BTW, you can find the code here: https://github.com/salvalcantara/flink-events-and-polymorphism.


Solution

  • Short answer: Flink cannot derive TypeInformation in scala for wildcard types

    Long answer: Both of your questions are really asking, what is TypeInformation, how is it used, and how is it derived.

    TypeInformation is Flink's internal type system that it uses to serialize data when it is shuffled across the network and stored in a statebackend (when using the DataStream api).

    Serialization is a major performance concern in data processing, so Flink contains specialized serializers for common data types and patterns. Out of the box, in its Java stack, it supports all JVM primitives, Pojo's, Flink tuples, some common collections types, and avro. The type of your class is determined using reflection and if it does not match a known type it will fall back to Kryo.
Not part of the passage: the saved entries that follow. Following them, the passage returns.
Li4TeO5 in I4/m | r2SCAN | net magnetization 0.0 μ_B/atom
ScAlNb2Te6 in P21/c | r2SCAN+rVV10 | average volume per atom 28 A^3/atom
BaHfSe3 in Pnma, No. 62 | r2SCAN+rVV10 | density ρ 6.79 g/cm^3 | energy relative to competing phases -33 meV atom⁻¹ | cohesive energy 5.35 eV per atom
ordered GeSe0.5S0.5 in Pnma, No. 62 | rev-vdW-DF2 | formation energy per atom -0.3 eV per atom
ordered Sc0.5In0.5N in P-3m1, No. 164 | r2SCAN | density ρ 6.50 g/cm^3 | energy relative to competing phases 97 meV atom⁻¹ | cohesive energy 5.04 eV per atom
Ca3Mn2Ni4As6 in I4/mmm, No. 139 | r2SCAN | largest local moment 3.79 μ_B | volume magnetization μ0M 0.00 T | unsigned degree of spin polarisation at EF 0.00 % | energy change from FM to the most stable non-FM ordering -332 meV per magnetic atom
CaMg15Si8 in F-43m, No. 216, temperature: 300, doping: 20 | r2SCAN | Nv*K* for holes (p = 10²⁰ cm⁻³, T = 300 K) 9.7 | power factor S²σ at optimal hole doping at 300 K for a relaxation time of 10 fs 26.5 μW/(cm K²) | doping-optimized p-type power factor along the most favorable axis at 300 K for a 10 fs scattering time 26.5 μW/(cm K²) | p-type PF_best/PF_worst at 300 K and the optimal doping for the best axis 1.0
TaRhCu in Imm2, No. 44 | r2SCAN | average volume per atom 14 A^3/atom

    In the scala api, type information is derived using implicits. All methods on the scala DataSet and DataStream api have their generic parameters annotated for the implicit as a type class.

    def map[T: TypeInformation] 
    

    This TypeInformation can be provided manually, like any type class, or derived using a macro that is imported from flink.

    import org.apache.flink.api.scala._
    

    This macro decorates the java type stack with support for scala tuples, scala case classes, and some common scala std library types. I say decorator because it can and will fall back to the java stack if your class is not one of those types.

    So why does version 1 work?

    Because it is an ordinary class that the type stack cannot match and so it resolved it to a generic type and returned a kryo based serializer. You can test this from the console and see it returns a generic type.

    > scala> implicitly[TypeInformation[EventSyntax.Event[_]]]
    res2: org.apache.flink.api.common.typeinfo.TypeInformation[com.salvalcantara.fp.EventSyntax.Event[_]] = GenericType<com.salvalcantara.fp.EventSyntax.Event>
    

    Version 2 does not work because it recognized the type as a case class and then works to recursively derive TypeInformation instances for each of its members. This is not possible for wildcard types, which are different than Any and so derivation fails.

    In general, you should not use Flink with heterogeneous types because it will not be able to derive efficient serializers for your workload.